Examples of preferred gas evolving basic solids suitable for use in the pulverulent foaming cleansers of the present invention are generally compounds generating carbon dioxide upon reaction with acid including but not limited to, alkali metal salts such as potassium carbonate, sodium carbonate, sodium bicarbonate, and alkali earth salts such as calcium carbonate, magnesium carbonate and calcium bicarbonate, as well as other salts like ammonium carbonate. The most preferred gas evolving basic solid is sodium bicarbonate.

Surfactants suitable for use in the pulverulent foaming cleanser of the present invention include detersive surfactants selected from the group consisting of anionic, cationic, nonionic, zwitterionic, amphoteric surfactants and mixtures thereof, with nonionic surfactants being preferred due to their enhanced performance with hard water.

Anionic surfactants are also particularly useful, since such surfactants are capable of forming a thick foam or lather during liberation of carbon dioxide by the powdered foaming cleanser.

Examples of suitable surfactants include, but are not limited to sodium lauryl sulfonate, sodium alpha olefin sulfonate, alkyl benzene sulfonate, sodium dodecyl benzene sulphonate as well as the sulfate analogs of all the foregoing and cocoyl glutamic acid. Other types of surfactants include alkyl benzene sulfonates and sulfates, alkyl ether sulfonates and sulfates, paraffin sulfonates and sulfates, olefin sulfonates and sulfates, amine oxides, alkyl betaines and the like, which are known in the art.
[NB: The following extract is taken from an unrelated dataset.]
Calculated properties

Calculations on a (001) slab of tetragonal Zn₂InGa₂ (I4/mmm) (outermost layer Zn, subsurface 2 Ga) with r²SCAN yield a work function of 3.69 eV. With r²SCAN, we obtain for a vacancy–chlorine defect pair (Va(O)–Cl(O)) in monoclinic ZrO₂ (P2₁/c) (remark: Cl_O–v_O(+5) may not be converged) a metastable transition level above valence band (+5/+4) of -0.51 eV. Calculations on the (001) surface of NbVO4 (C2/m) (ending in 2 O over V) with r²SCAN+U yield a tensile surface stress averaged over directions of 3.6 N/m. Calculations on the (10-1) surface of CrSb(PO4)2 (P21/m) (ending in O over 2 O) with r²SCAN+U yield an outer atoms move out from slab middle (O) of -0.15 Å. With r²SCAN+U, we obtain for a configurationally random alloy of Ba₅V₂.₅Cr₂.₅O₁₄ (P3̄m1) (remark: The cell didn't keep the structure that is given, since the atoms of one kind of site moved 0.15 Å together, so its values are those of a distorted form) a mean sizes of spin moments in atomic spheres (Cr) of 1.96 μB and a mean sizes of spin moments in atomic spheres (V) of 0.89 μB. With HSE06, we obtain for Cd vacancy in HgCdTe2 (Pmn21) (remark: further charges may be stable) a transition level above valence band (+2/0) of 0.10 eV, a transition level below conduction band (+2/0) of 0.62 eV, a transition level above valence band (0/-2) of 0.41 eV and a transition level below conduction band (0/-2) of 0.31 eV. With HSE06, we obtain for an antimony-for-tellurium substitution in orthorhombic Sc(TeO₃)F (Pnna) a transition level above valence band (+1/-1) of 1.59 eV and a transition level below conduction band (+1/-1) of 3.01 eV. With HSE06, we obtain for Al on Ge's site next to N on O's site in rutile GeO2 (P42/mnm) a transition level above valence band (-1/-2) of 3.04 eV and a transition level below conduction band (-1/-2) of 0.70 eV. Calculations on a (100) slab of orthorhombic Ba₄GeSiS₈ (Pmc2₁) (outermost layer S, subsurface Ba₂GeS₂, from the bulk band edges) with HSE06 yield an ionization potential of 6.31 eV. Calculations on Al migration by the vacancy mechanism in ZnO (wurtzite, on Zn's site, paired with a vacancy of Zn, charge -1) with CCSD(T) embedded in RPA+ (remark: this method missed its lab check) yield a migration barrier (within the (0 0 1) plane) of 1.85 eV. Calculations on a (310) slab of tetragonal HfTi₄Bi₄ (I4/m) (outermost layer Bi, subsurface Ti, Bi and Ti) with r²SCAN yield an outer atoms move out from slab middle (Bi) of -0.02 Å. Calculations on tetragonal Mg₂ZnN₂ (I4/mmm) with r²SCAN yield an energy above hull of 62 meV/atom, a cohesive energy of 3.50 eV/atom and a density of 3.97 g/cm³. With r²SCAN, we obtain for the (110) surface of Cu3Sn (Cmcm) (ending in Cu over Cu, Sn, Cu and Cu and, on the other side, ending in Sn over Cu and Cu) a mean surface energy of 1.11 J/m² and a mean tensile surface stress averaged over directions of 1.4 N/m. With r²SCAN, we obtain for the (31-2) surface of Ag2PbO2 (C2/c) (ending in half a plane of Ag over O, from the bulk band edges) an electron affinity of 3.56 eV. Calculations on a (120) slab of orthorhombic Ba₄Ti₃O₁₀ (Fmm2) (outermost layer half a plane of O, subsurface BaO, Ti, half a plane of O, BaO, 2 O, Ti, half a plane of O and BaO) with r²SCAN yield a surface energy of 1.09 J/m2. With r²SCAN with HSE06 band edges, we obtain for a vacant cadmium site in cubic ordered Cd₀.₁₂₅Zn₀.₈₇₅Se (F4̄3m) (in the growth that favours it most) (remark: further charges may be stable) a formation energy with Fermi level at valence band top (charge +4) of 2.04 eV, a formation energy with Fermi level at valence band top (charge +3) of 1.45 eV, a formation energy with Fermi level at valence band top (charge +2) of 1.29 eV, a formation energy with Fermi level at valence band top (charge 0) of 1.94 eV, a formation energy with Fermi level at valence band top (charge -1) of 2.24 eV and a formation energy with Fermi level at valence band top (charge -2) of 3.22 eV. With HSE06, we obtain for a phosphorus–manganese defect pair (P(N)–Mn(Ga)) in α-GaN a transition level above valence band (+2/+1) of 0.43 eV, a transition level below conduction band (+2/+1) of 2.77 eV, a transition level above valence band (+1/0) of 1.07 eV, a transition level below conduction band (+1/0) of 2.12 eV, a transition level above valence band (0/-1) of 2.32 eV and a transition level below conduction band (0/-1) of 0.88 eV. Calculations on a (011̄2) slab of rhombohedral BaNi₂(AsO₄)₂ (R3̄) (outermost layer O, subsurface Ni) with r²SCAN+U yield an empty surface states below conduction bottom of 0.46 eV and a tensile surface stress averaged over directions of 0.8 N/m. Calculations on the (110) surface of TbCu4Ag (F-43m) (ending in half a plane of Cu over TbCu2Ag) with r²SCAN yield a work function of 4.14 eV. With r²SCAN, we obtain for the (111) surface of L12 TiCo3 (Pm-3m) (ending in TiCo3 over TiCo3) a moment within spheres of topmost atoms (Ti) of 0.84 μB and a moment within spheres of topmost atoms (Co) of 1.58 μB. With r²SCAN with HSE06 band edges, we obtain for the oxygen self-interstitial in orthorhombic BaTiO₃ (remark: By its imaginary polar vibration the perfect crystal would distort at 0 K, and these numbers are for the undistorted form) a unpaired electrons (charge +2) of 0.00, a unpaired electrons (charge +1) of 1, a unpaired electrons (charge 0) of 0.00 and a unpaired electrons (charge -2) of 0.00. With r²SCAN+rVV10, we obtain for the (101) surface of Mg2TeSe (I-42d) (ending in half a plane of Te over Mg, from the bulk band edges) an ionization potential of 6.38 eV. Calculations on a (100) slab of L21 Co₂NbAl (outermost layer half a plane of Co, subsurface NbAl) with r²SCAN yield a moment within spheres of topmost atoms (Co) of 0.96 μB. With r²SCAN, we obtain for a boron-for-magnesium substitution in B1 MgO a transition level above valence band (+1/0) of 4.74 eV and a transition level above valence band (0/-1) of 5.43 eV. Calculations on the (0001) surface of GeSb4Se7 (P-3m1) (ending in Se over Sb, Se and Ge, from the bulk band edges) with HSE06 yield an electron affinity of 4.73 eV. With r²SCAN, we obtain for monoclinic Ag₂V₃TeS₆ (Pm) a states at Fermi level with spin-orbit coupling of 0.17 per eV per atom. Calculations on a (211) slab of pyrochlore Er₂Mn₂O₇ (outermost layer half a plane of ErMn, subsurface 2 O, from the bulk band edges) with HSE06 (remark: 4f levels left out) yield an ionization potential of 6.78 eV. With r²SCAN with HSE06 band edges, we obtain for a nitrogen-for-oxygen substitution in tetragonal LaBiCu₂O₂Se₂ (P4mm) (in the growth that favours it most) a formation energy with Fermi level in mid gap of 2.74 eV. With r²SCAN, we obtain for the (100) surface of SmBO3 (P-1) (ending in 2 O over Sm, from the bulk band edges) (remark: 4f levels left out) an electron affinity of 0.16 eV. With DD-RSH-CAM, we obtain for the bismuth self-interstitial in tetragonal YBi(PO₄)₂ (I4̄m2) (remark: further charges may be stable) a transition level above valence band (+3/+2) of 3.83 eV, a transition level below conduction band (+3/+2) of 3.83 eV, a transition level above valence band (+2/+1) of 4.08 eV, a transition level below conduction band (+2/+1) of 3.57 eV, a transition level above valence band (+1/-1) of 4.83 eV and a transition level below conduction band (+1/-1) of 2.83 eV. With r²SCAN, we obtain for a (011̄2) slab of rhombohedral Ta₁₄AuS₂ (R3̄) (outermost layer Ta, subsurface Ta and S) a work function of 3.88 eV. Calculations on a phosphorus-for-sulfur substitution in r-BS with HSE06 yield a transition level above valence band (0/-1) of 0.81 eV and a transition level below conduction band (0/-1) of 2.14 eV.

Nonlimiting examples of surfactants which can be delivered by the articles of manufacture of the present invention or which can be combined in the present invention include:

    • C11-C18 alkyl benzene sulfates (LAS);
    • C6-C18 mid-chain branched aryl sulfates (BLAS);
    • C10-C20 primary, α or ω-branched, and random alkyl sulfates (AS);
    • C14-C20 mid-chain branched alkyl sulfates (BAS);
    • C10-C18 secondary (2,3) alkyl sulfates;
    • C10-C18 alkyl alkoxy sulfates (AExS) wherein preferably x is from 1-7;
    • C14-C20 mid-chain branched alkyl alkoxy sulfates (BAExS);
    • C10-C18 alkyl alkoxy carboxylates preferably comprising 1-5 ethoxy units;
    • C12-C18 alkyl ethoxylates, C6-C12 alkyl phenol alkoxylates wherein the alkoxylate units are a mixture of ethylenoxy and propylenoxy units, C12-C18 alcohol and C6-C12 alkyl phenol condensates with ethylene oxide/propylene oxide block polymers;
    • C14-C22 mid-chain branched alkyl alkoxylates;
    • Alkylpolysaccharides; and
    • Polyhydroxy fatty acid amides.

Minor amounts of a solid water soluble disinfectant can also desirably be incorporated into the pulverulent foaming cleanser. Suitable disinfectants include: chlorhexidine, chlorhexidine gluconate, composition of potassium peroxymonosulfate/sulfamic acid/potassium persulfate, potassium peroxymonosulfate/sulfamic acid/sodium dodecylbenzene sulphonate, quaternary ammonium compounds such as alkyl aryl, benzyl, didecyl, dimethyl, ethylbenzyl, octyl or a combination of different ammonium chloride, benzalkonium chloride and benzethonium chloride in amounts of up to about 1%, most preferably between 0.05% and 0.5% based on the weight of the solids in the pulverulent foaming cleanser.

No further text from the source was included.